I don’t think much about change, either. I really dislike it. I don’t like carrying it and I hate taking the time to root through it to get the exact penny. When I buy something for 60¢ with a dollar I toss that item into the Dollar Spent category and I throw the change into a big glass beer stein. The cost of doing so is minimal, it’s only 40¢ out of my budget. Over time these small contributions add up to significant money and I can buy something for $60 with it. Additionally, for me, getting rid of the change is a good in and of itself, so the cost of tossing the 40¢ into the piggy bank is 40¢ minus the relief of not having the annoying change in my pocket. So in that regard, 150 contributions of 40¢ don’t add up to the benefit of $60 because the displeasure of using change makes my piggy bank operation a net benefit to my welfare, even though it is not a net gain to my wealth.

(Intuitively, I just know that there is a fancy economic reason why the sum of the little pocket-change contributions is less than the big cash payout of spending the piggy bank, but I cannot think of what it might be. I think I’m probably wrong on that count.)

My sister is a change spender. This scheme would not work on her because of that.

I do the coin thing religiously. Don’t ask me why I started other than that big glass cookie jar was a convenient place to put change when I got home from work. When I roll it I usually get between $200-$300.

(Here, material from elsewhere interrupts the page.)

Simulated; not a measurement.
{"formula": "CaRhAuGa2", "space_group": "P4/nmm", "property": "orbital make-up of the electronic states", "method": {"name": "r²SCAN, with Löwdin's projections of the states", "program": "our DFT code", "known_error": "In our tests on 61 crystals, our DFT code and VASP agreed within 0.05 eV on a centre and 1 point on a share nine times in ten, but another choice of orbitals often changes a share by 10 to 60% of itself, and typically moves a centre by 0.1 eV, or by 0.3 for an early metal's d and 0.7 for a metal's p."}, "notes": ["Our DFT code projects the states on free atoms' orbitals, made orthogonal by Löwdin's method, and our own script averages over energy, so counts and shares are approximate.", "A shell's centre is the mean energy of the middle 80% of its filled states, over all its element's atoms, and its marks are the means around their 10% and 90% points. Its count includes its share of the bonds, so a formally empty shell has one too.", "Energies are from the Fermi level, and states are counted down to −12 eV, or −17 for Ga 4s and Ga 4p. A shell may have gaps between its marks, so its centre is a mean and needn't be a level. Weight in a distant band can pull a mark far out, and the centre too.", "Densities of states are of both spins, and are converged to about 5%, except beside narrow peaks and in dips. Those at the Fermi level are averaged over about 0.1 eV, so beside a steep edge they take in its tail.", "The rest of the states lies in shells that aren't named, such as most elements' outer s, or in no orbital, as between the atoms. Most metals' empty p shells aren't projected on, so their neighbours' counts and shares take in part of that weight.", "The empty d shell of Ca is projected on for the shares, and not for the counts.", "The d shell of Ca is wide enough to take in part of the neighbours' states, so its weight at the Fermi level can be too high.", "These states are calculated without spin–orbit coupling, which would split Au 5d."], "values": {"filled_shells": {"Rh 4d": {"electrons_per_atom": 8.5, "centre_eV": -2.51, "lower_mark_eV": -4.2, "upper_mark_eV": -1.2}, "Au 5d": {"electrons_per_atom": 9.6, "centre_eV": -5.15, "lower_mark_eV": -6.5, "upper_mark_eV": -3.7}, "Ga 4s": {"electrons_per_atom": 1.3, "centre_eV": -6.74, "lower_mark_eV": -8.8, "upper_mark_eV": -2.2}, "Ga 4p": {"electrons_per_atom": 2.3, "centre_eV": -3.14, "lower_mark_eV": -6.6, "upper_mark_eV": -0.4}}, "states_at_the_fermi_level_per_eV_per_atom": 0.46, "mean_states_per_eV_per_atom_in_ranges_from_the_fermi_level": {"−1.5 to 0 eV": 0.4, "−0.3 to 0 eV": 0.44, "0 to 0.3 eV": 0.51, "0 to 1.5 eV": 0.45}, "shares_at_the_fermi_level_percent": {"Ga 4p": 42, "Rh 4d": 21, "Ca 3d": 16, "Ga 4s": 6, "Au 5d": 5, "the rest": 9}, "states_at_the_fermi_level_per_eV_per_atom_of_its_element": {"Ca 3d": 0.37, "Rh 4d": 0.49, "Au 5d": 0.11, "Ga 4s": 0.074, "Ga 4p": 0.49}}, "structure": {"origin_choice": 2, "cell": {"a": 4.453, "c": 9.72}, "sites": [["Ca", "2c", 0.25, 0.25, 0.251], ["Rh", "2c", 0.25, 0.25, 0.6117], ["Au", "2a", 0.75, 0.25, 0], ["Ga", "2b", 0.75, 0.25, 0.5], ["Ga", "2c", 0.25, 0.25, 0.8587]], "relaxed_in": "r²SCAN", "starting_structure": "a calculated one from the Open Quantum Materials Database"}, "ground_state": {"method": "r²SCAN", "program": "our DFT code", "energy_above_hull_meV_per_atom": 95, "magnetic_order": "none"}, "notes_on_the_results": {"notes": ["Within 1.5 eV of the Fermi level the density of states, per eV and atom and averaged over about 0.1 eV, is highest (0.52) at +0.70 eV. Within 1.5 eV of the Fermi level it is lowest (0.32) at the upper end of that range."]}, "run_times": {"this_property": ["Our DFT code, r²SCAN single point with density of states, 2 runs (10 atoms, 256 k-points, 1,575-point k-mesh for the density of states): 13 to 23 s each on 16 vCPUs.", "Of these, the runs added for the analysis of the shells (methods run: r²SCAN) used 6.1 vCPU-minutes.", "Of these, the runs added for the analysis of the Fermi level (methods run: r²SCAN) used 3.5 vCPU-minutes.", "A calculation may also rest on runs that weren't added for it."]}}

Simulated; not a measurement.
{"formula": "Mo8P5", "space_group": "Pm", "property": "phonon-limited electrical resistivity", "method": {"name": "Harmonic phonons and their coupling to the electrons by linear response in r²SCAN, without spin–orbit coupling, and then the Boltzmann equation, whose result our own script scales to the converged plasma energy", "program": "dft", "known_error": "In our tests it gave 0.35 to 1.6 times the measured resistivities of 37 compounds, and typically 0.85 times."}, "notes": ["The mesh of phonons stands for a supercell 11 Å wide. The electrons' smearing of 0.4 eV, with which the phonons were calculated, can hide a weak charge-density wave. For the sums over the Fermi surface, the phonons and their coupling were interpolated onto a much denser mesh.", "The resistivity that is given without an axis is the inverse of the conductivity's mean over directions, the mean free path is a mean too, and the plasma energy a root mean square.", "In our tests on 20 superconductors, λ in r²SCAN was typically 1.5 times the value inferred from experiment."], "caution": "Some of these results are doubtful; see the notes after them.", "values": {"resistivity_300K_microohm_cm": 96, "principal_resistivity_300K_microohm_cm": [47, 190, 230], "directions_of_principal_resistivity": ["along b", "at 7° to a", "at 12° to c"], "resistivity_rise_300K_percent_per_K": 0.37, "resistivity_77K_microohm_cm": 14, "resistivity_of_8nm_wire_along_best_of_three_axes_300K_microohm_cm": 52, "current_weighted_mean_free_path_300K_nm": 2.2, "drude_lifetime_300K_fs": 5.9, "electronic_thermal_conductivity_by_wiedemann_franz_300K_W_per_m_K": 7.6, "plasma_energy_eV": 2.9, "principal_plasma_energy_eV": [1.7, 1.9, 4.4], "directions_of_principal_plasma_energy": ["at 9° to c", "at 10° to a", "along b"], "root_mean_square_fermi_speed_1e6_m_per_s": 0.29, "states_of_both_spins_at_fermi_level_per_eV_per_atom": 0.55, "electron_phonon_coupling_lambda": 0.6, "transport_electron_phonon_coupling": 0.79, "phonon_energy_below_which_half_of_the_transport_coupling_lies_meV": 17, "phonon_energy_below_which_half_of_the_resistivity_at_77K_lies_meV": 13}, "structure": {"cell": {"a": 6.537, "b": 3.204, "c": 9.412, "beta": 109.51}, "sites": [["Mo", "1a", 0, 0, 0], ["Mo", "1a", 0.008, 0, 0.3215], ["Mo", "1a", 0.2142, 0, 0.7545], ["Mo", "1a", 0.4451, 0, 0.5316], ["Mo", "1a", 0.568, 0, 0.0589], ["Mo", "1b", 0.3394, 0.5, 0.2499], ["Mo", "1b", 0.6071, 0.5, 0.8029], ["Mo", "1b", 0.8177, 0.5, 0.5324], ["P", "1a", 0.6337, 0, 0.3262], ["P", "1a", 0.8337, 0, 0.733], ["P", "1b", 0.187, 0.5, 0.5397], ["P", "1b", 0.2727, 0.5, 0.9595], ["P", "1b", 0.8628, 0.5, 0.127]], "relaxed_in": "r²SCAN", "starting_structure": "a measured one from the Crystallography Open Database"}, "ground_state": {"method": "r²SCAN", "program": "dft", "energy_above_hull_meV_per_atom": 31, "magnetic_order": "none"}, "notes_on_the_results": {"notes": ["In μΩ cm, the resistivity is 1207 times the transport coupling, λ_tr, over the square of the plasma energy in eV, times 0.94 for how fully 300 K excites the phonons, and times 0.93 for the rest: the current favours the states that scatter least, and the bands change within kT of the Fermi level. The rise with temperature and the value at 77 K are by Ziman's formula, which at 77 K lay 10 to 80% above the full Boltzmann equation in our tests.", "The mean free path is so short that a real crystal's resistivity would begin to saturate, below the value given. The wire is a square one along b, the best of three directions at right angles, whose walls scatter every electron diffusely. Wires in other directions may differ: in our two tests on cubic metals, they gave up to 7% more in NiAl, and about twice as much in ReO₃.", "The mean free path isn't scaled to the converged plasma energy, and its convergence with the mesh for the Fermi surface wasn't checked. With an eighth of the points on the mesh for the Fermi surface, the resistivity comes out 2% lower, and changes by up to 3% along single directions, and the wire's differs by 3%. The density of states on the mesh for the Fermi surface is 5% below the converged one, so λ is probably about as much too low. The figure that is given for the states at the Fermi level is the converged one, and not the mesh's. The phonons' own mesh wasn't refined. At q = (0, 0, 0.5), q = (0, 0.5, 0.5), q = (0.5, 0, −0.5) and q = (0.5, 0.5, −0.5) in the reciprocal axes of the cell that is given, where a distortion would double the primitive cell, the phonons are merely interpolated, so an instability there could be missed."]}, "run_times": {"this_property": ["r²SCAN single point (13 atoms, 48 k-points): 12 s on 4 vCPUs (Intel Xeon).", "r²SCAN relaxation, 2 runs (13 atoms, 5 steps): 9 s (210 k-points) and 18 s (486 k-points) on 16 vCPUs (AMD EPYC).", "r²SCAN DFPT electron–phonon coupling with its ground state, Boltzmann resistivity and Eliashberg equations (13 atoms, 216 k-points, 8-point q-mesh, 4,096-point fine k- and q-mesh): 80 min on 60 vCPUs (AMD EPYC).", "Together these used 80 vCPU-hours."]}}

I also use the automatic deduction for savings. Happens once a month and goes from my checking account to another institution (where my investments are). From that account some goes to the kids funds and most to us. But the secret is that I set it up in such a way that I can’t get money out without speaking with my broker. No checks to draw on it…no ATM card to take money out…the only way I can get that cash out is to listen to my broker berate me for not saving.

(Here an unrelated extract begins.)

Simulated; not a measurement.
{"formula": "Ba2Pt7Ga12", "space_group": "P-6", "property": "relaxed structure and formation energy", "method": {"name": "r²SCAN", "program": "our DFT code", "known_error": "On alloys and other crystals with few anions or none in our tests, it missed measured formation enthalpies by 0.05 eV per atom and volumes by 1.5% on average. Its competing phases and elements may have used any of our builds. Put on one zero, their energies agreed within 0.13 meV per atom in nine of ten, but about one magnetic run in fifty ended in another state."}, "notes": ["A learned potential took the relaxation's first steps, and DFT finished it. No distortion of lower symmetry was looked for, except any that an order of spins or orbitals brings, so the crystal may be unstable against one.", "The values with spin–orbit coupling rest on a further run, with no atom moved. All the others leave it out. In our tests on six compounds, our DFT code and VASP differed by 0.01 eV per atom on average in the coupling's effect on the formation energy.", "The hull is built from a list of measured and predicted phases of these elements, in the same method. Most of those were relaxed by a learned potential and then loosely by DFT, which in a few left the potential's cell as it was.", "In our tests the cohesive energies of 22 transition metals missed by 0.4 eV per atom on average, and a compound carries its elements' errors in proportion.", "The states at the Fermi level are averaged over about 0.1 eV.", "A label such as Ba1 counts that element's sites, in the structure's order.", "The formation energy is relative to bcc Ba, fcc Pt and α-Ga.", "Our list of phases has no other structure of this formula, so none was compared."], "values": {"formation_energy_eV_per_atom": -0.716, "energy_above_hull_meV_per_atom": 27, "cohesive_energy_eV_per_atom": 4.43, "band_gap_eV": 0.0, "states_at_fermi_level_per_eV_per_atom": 0.31, "unenhanced_sommerfeld_coefficient_mJ_per_K2_per_mol_of_atoms": 0.72, "density_g_per_cm3": 10.84, "volume_Å3_per_atom": 18.06, "magnetic_order": "none", "formation_energy_with_spin_orbit_eV_per_atom": -0.697, "band_gap_with_spin_orbit_eV": 0.0, "states_at_fermi_level_with_spin_orbit_per_eV_per_atom": 0.31, "dimensions_of_bonding": 3, "is_polar": false, "nearest_neighbours_Å": {"Pt–Ga": 2.54, "Ba–Ga": 3.26, "Ba–Pt": 3.32}, "neighbours": {"Ba1": "6 Pt at 3.32 Å and 12 Ga (3 at 3.33, 6 at 3.46 and 3 at 3.53 Å)", "Ba2": "9 Ga (6 at 3.26 and 3 at 3.64 Å) and 6 Pt at 3.53 Å", "Pt1": "9 Ga (3 at 2.56 and 6 at 2.82 Å)", "Pt2": "7 Ga at 2.54 to 2.70 Å, 1 Pt at 3.23 Å and 2 Ba at 3.53 Å [1 more Ga at 3.35 Å]", "Pt3": "7 Ga at 2.54 to 2.74 Å and 2 Ba at 3.32 Å", "Ga1": "4 Pt (2 at 2.58, 1 at 2.65 and 1 at 2.70 Å), 3 Ga (1 at 2.79 and 2 at 2.96 Å) and 3 Ba (2 at 3.26 and 1 at 3.53 Å) [2 more Ga at 3.50 Å]", "Ga2": "4 Pt (1 at 2.54, 1 at 2.56 and 2 at 2.60 Å), 5 Ga (1 at 2.79, 2 at 2.88 and 2 at 2.91 Å) and 1 Ba at 3.33 Å [2 more Ga at 3.33 Å]", "Ga3": "4 Pt (1 at 2.58, 2 at 2.67 and 1 at 2.74 Å), 5 Ga (1 at 2.85, 2 at 2.88 and 2 at 2.96 Å) and 3 Ba (2 at 3.46 and 1 at 3.64 Å)", "Ga4": "5 Pt (1 at 2.54, 2 at 2.63 and 2 at 2.82 Å) and 7 Ga at 2.85 to 3.33 Å"}, "lowest_mixture_of_other_formulas": [{"formula": "PtGa2", "space_group": "Fm-3m", "share_of_atoms": 0.429, "formation_energy_eV_per_atom": -0.63, "structure_is_from": "the Materials Project"}, {"formula": "BaPt2Ga4", "space_group": "Pnma", "share_of_atoms": 0.333, "formation_energy_eV_per_atom": -0.76, "structure_is_by_analogy": true}, {"formula": "BaPt2Ga2", "space_group": "P2_1/c", "share_of_atoms": 0.238, "formation_energy_eV_per_atom": -0.92, "structure_is_from": "the Materials Project"}], "energy_above_that_mixture_meV_per_atom": 27}, "structure": {"cell": {"a": 10.197, "c": 4.213}, "sites": [["Ba", "1a", 0, 0, 0], ["Ba", "1d", "1/3", "2/3", 0.5], ["Pt", "1e", "2/3", "1/3", 0], ["Pt", "3j", 0.023, 0.4416, 0], ["Pt", "3k", 0.2558, 0.2471, 0.5], ["Ga", "3j", 0.1381, 0.7445, 0], ["Ga", "3j", 0.3771, 0.2023, 0], ["Ga", "3k", 0.0201, 0.2785, 0.5], ["Ga", "3k", 0.5419, 0.4195, 0.5]], "relaxed_in": "r²SCAN", "before_relaxation": {"source": "a calculated one from the Alexandria database", "space_group": "P-6", "cell": {"a": 10.301, "c": 4.257}, "sites": [["Ba", "1a", 0, 0, 0], ["Ba", "1d", "1/3", "2/3", 0.5], ["Pt", "1e", "2/3", "1/3", 0], ["Pt", "3j", 0.0253, 0.442, 0], ["Pt", "3k", 0.2567, 0.2468, 0.5], ["Ga", "3j", 0.1372, 0.7418, 0], ["Ga", "3j", 0.3768, 0.2012, 0], ["Ga", "3k", 0.0212, 0.2783, 0.5], ["Ga", "3k", 0.5432, 0.4203, 0.5]]}}, "notes_on_the_results": {"notes": ["The relaxed crystal is itself among the listed phases, one from Alexandria.", "No lower state came from starting with parallel spins."]}, "run_times": {"relaxation_and_ground_state": ["The learned potential PET-MAD, first guess at the structure, which DFT may not use (21 atoms): 14 s on 4 vCPUs (AMD EPYC).", "Our DFT code, r²SCAN single point, 2 runs (21 atoms): 39 s (144 k-points, light settings) and 42 s (54 k-points, spin-polarised) on 4 vCPUs (Intel Xeon).", "Our DFT code, r²SCAN single point, 3 runs (21 atoms): from 12 s (144 k-points, spin-polarised, light settings) to 27 s (300 k-points) on 16 vCPUs, summing to 53 s.", "Our DFT code, r²SCAN relaxation, 2 runs (21 atoms): 17 s (144 k-points, 5 steps) and 19 s (300 k-points, 4 steps) on 16 vCPUs (AMD EPYC).", "Our DFT code, r²SCAN single point with band energies (21 atoms, 160 k-points, bands at 109 k-points): 33 s on 16 vCPUs (AMD EPYC).", "Our DFT code, r²SCAN single point with density of states (21 atoms, 63 k-points, 504-point k-mesh for the density of states): 18 s on 16 vCPUs (AMD EPYC).", "Our DFT code, r²SCAN+SOC single point with density of states (21 atoms, 63 k-points, 504-point k-mesh for the density of states): 67 s on 16 vCPUs (AMD EPYC).", "Together these used 62 vCPU-minutes."]}}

It’s worked. I’ve only touched it once in 10+ years.

My mom is a “tucker”; she has tucked spare change away for years. With 4 kids and a husband contantly leaving change in pockets, she declared all money found in laundry or on the floor or in the vacuum bag was hers. Every so often, she’ll cash it in to buy gifts or go on vacation.

True story: Some friends of mine collected only silver change and bills for 7 years. They studiously never paid with exact change and all change, excluding pennies, was tucked into really large water bottles, about 4 feet tall. They filled up one or two of these a year. They finally cashed it all in and **bought ** a new car. A Chevy Malibu. Bought for spare change. :eek: Two months after buying the car, there was a knock on their door. It was the FBI, wondering where a dirt-poor country family suddenly had the funds to pay cash for a new car. (FBI thought they were money laundering.) They had to show them the jars, which were already beginning to accumulate change. The FBI finally believed them and left.

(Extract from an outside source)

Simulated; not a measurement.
{"formula": "Rb2CuCl4", "space_group": "Cmce", "property": "relaxed structure and ground state", "method": {"name": "LAK", "program": "VASP 6.6.1", "in_general": "The crystal is relaxed with density functional theory in VASP, a plane-wave PAW code, using LAK, a meta-GGA functional, with spin. DFT starts from a learned potential's guess (PET-MAD or PET-OMat) where that lies near the starting structure, and from the starting structure too where the guess goes far. A few collinear magnetic orders are tried wherever a moment survives, and the relaxation keeps the starting symmetry unless such an order lowers it. All this is at 0 K, for perfectly ordered crystals, without zero-point energy, spin–orbit coupling, a Hubbard U or long-range dispersion forces. VASP gives the energies, forces and stresses, and our own optimiser moves the atoms and the cell, with the stress corrected for the finite cutoff."}, "structure": {"cell": {"a": 15.615, "b": 7.166, "c": 7.163}, "sites": [["Rb", "8d", 0.3604, 0, 0], ["Cu", "4a", 0, 0, 0], ["Cl", "8d", 0.1532, 0, 0], ["Cl", "8f", 0, 0.2254, 0.2251]], "relaxed_in": "LAK", "starting_structure": "a measured one from the Crystallography Open Database", "before_relaxation": {"space_group": "Cmce", "cell": {"a": 15.534, "b": 7.197, "c": 7.187}, "sites": [["Rb", "8d", 0.3584, 0, 0], ["Cu", "4a", 0, 0, 0], ["Cl", "8d", 0.1496, 0, 0], ["Cl", "8f", 0, 0.234, 0.232]]}}, "values": {"volume_Å3_per_atom": 28.63, "density_g_per_cm3": 3.12, "formation_energy_eV_per_atom": -1.755, "band_gap_eV": 1.12, "least_direct_gap_eV": 1.51, "magnetic_order": "ferromagnetic", "net_spin_moment_μB_per_formula_unit": 1.0, "largest_atomic_spin_moment_μB": 0.63}, "measured": ["Measured at an unlisted temperature: a = 15.534 Å, b = 7.197 Å and c = 7.187 Å (Witteveen et al., Materials Research Bulletin 9, 345, 1974; COD 1528214). The relaxed volume is 0.2% smaller. In the measured cell, the relaxed fractional coordinates put every atom within 0.08 Å of its measured place."], "notes_on_the_results": {"notes": ["Relaxed Rb₂CuCl₄: space group Cmce, 14 atoms in the primitive cell, 28.63 Å³ per atom, 3.12 g/cm³", "Neighbours: Rb has 9 Cl (1 at 3.23, 4 at 3.35 and 4 at 3.59 Å). Cu has 6 Cl (2 at 2.28, 2 at 2.39 and 2 at 2.78 Å) [CuCl₆ octahedron, uneven bonds]. Cl1 has 1 Cu at 2.39 Å and 5 Rb (1 at 3.23 and 4 at 3.59 Å). Cl2 has 2 Cu at 2.28 and 2.78 Å (180° apart) and 4 Rb at 3.35 Å.", "Formation energy: −1.755 eV per atom, from bcc Rb (space group Im-3m), fcc Cu (space group Fm-3m) and Cl₂ molecules.", "Magnetism: undecided, since the lowest states are too close to rank with confidence. One has opposed spins and no net moment, and the results here are for another, which is ferromagnetic, with a net moment of 1.00 μB per formula unit (μ₀M = 0.058 T). The pairs that Cl bridges at over 140° are Cu–Cl–Cu at 5.07 Å (180°). The moments within atomic spheres, whose radii are about 0.4 of each atom's shortest bond and so grow with it, are Cu 0.63, Cl1 0.09, Cl2 0.07 μB.", "No state is clearly lower than this one, of those found from eight collinear starts. On the structure relaxed from parallel spins, rougher runs with fewer k-points give the states these energies in meV per Cu, by the share of Cu–Cu pairs that are opposed: none at 5.07 Å, none at 7.16 Å and all at 8.59 Å, −2.6; parallel, 0; half at 5.07 Å, half at 7.16 Å and half at 8.59 Å, +7.6; half at 5.07 Å, all at 7.16 Å and half at 8.59 Å, +13.3; all at 5.07 Å, none at 7.16 Å and none at 8.59 Å, +16.2. With the full k-points, and relaxed only where that promised a gain, the best other state lies 0.4 meV per Cu lower. That is within these runs' error, and here parallel spins are shown. The list leaves out further states, from +18.8 up.", "Band gap (LAK): 1.12 eV, from the top of the valence bands at the zone-boundary point k = (1, 0, 0) in the majority spin to the bottom of the conduction bands at a point near k = (0, 0.58, 0) in the other. The least direct gap within one spin is 1.51 eV, at a point near k = (0.97, 0.39, 0). Here k is in the reciprocal axes of the conventional cell."]}, "run_times": {"this_calculation": ["VASP, LAK single point, 10 runs (light settings): from 2.0 min (14 atoms, 16 k-points) to 17 min (28 atoms, 12 k-points, spin-polarised) on 4 vCPUs (AMD EPYC), summing to 75 min.", "VASP, LAK single point, 6 runs (spin-polarised): from 4.5 min (14 atoms, 72 k-points) to 26 min (28 atoms, 36 k-points) on 16 vCPUs, summing to 64 min.", "The learned potential PET-OMat, finite-difference Hessian to precondition DFT's relaxation (14 atoms): 12 s on 4 vCPUs (AMD EPYC).", "VASP, LAK relaxation (14 atoms, 36 k-points, spin-polarised, 7 steps): 22 min on 16 vCPUs (AMD EPYC).", "VASP, LAK single point with band energies (14 atoms, 72 k-points, bands at 134 k-points, spin-polarised): 25 min on 16 vCPUs (AMD EPYC).", "Together these used 35 vCPU-hours."]}}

It works for me, too, because I’m not a disciplined “saver”.
When I receive my paycheck, I round down to the nearest $50, and that’s what I deposit into my checking account. The rest (maybe it’s $2, maybe it’s $42) goes into savings. I’m not a disciplined “spender”, either, so I pay for the little day-to-day stuff with the bills in my pocket (ignoring the coins, so that they accumulate). At the end of the day, I dump those coins into a jar. When the jar gets full, I drop it off at the bank and ask the teller to deposit it in my savings account.
I don’t even consider the “leftovers” from my paycheck or the coins that I bring in as money. If I did, they would be spent and gone.
It’s working for my savings account, so far. Maybe I’ll be pleasantly surprised in a few years?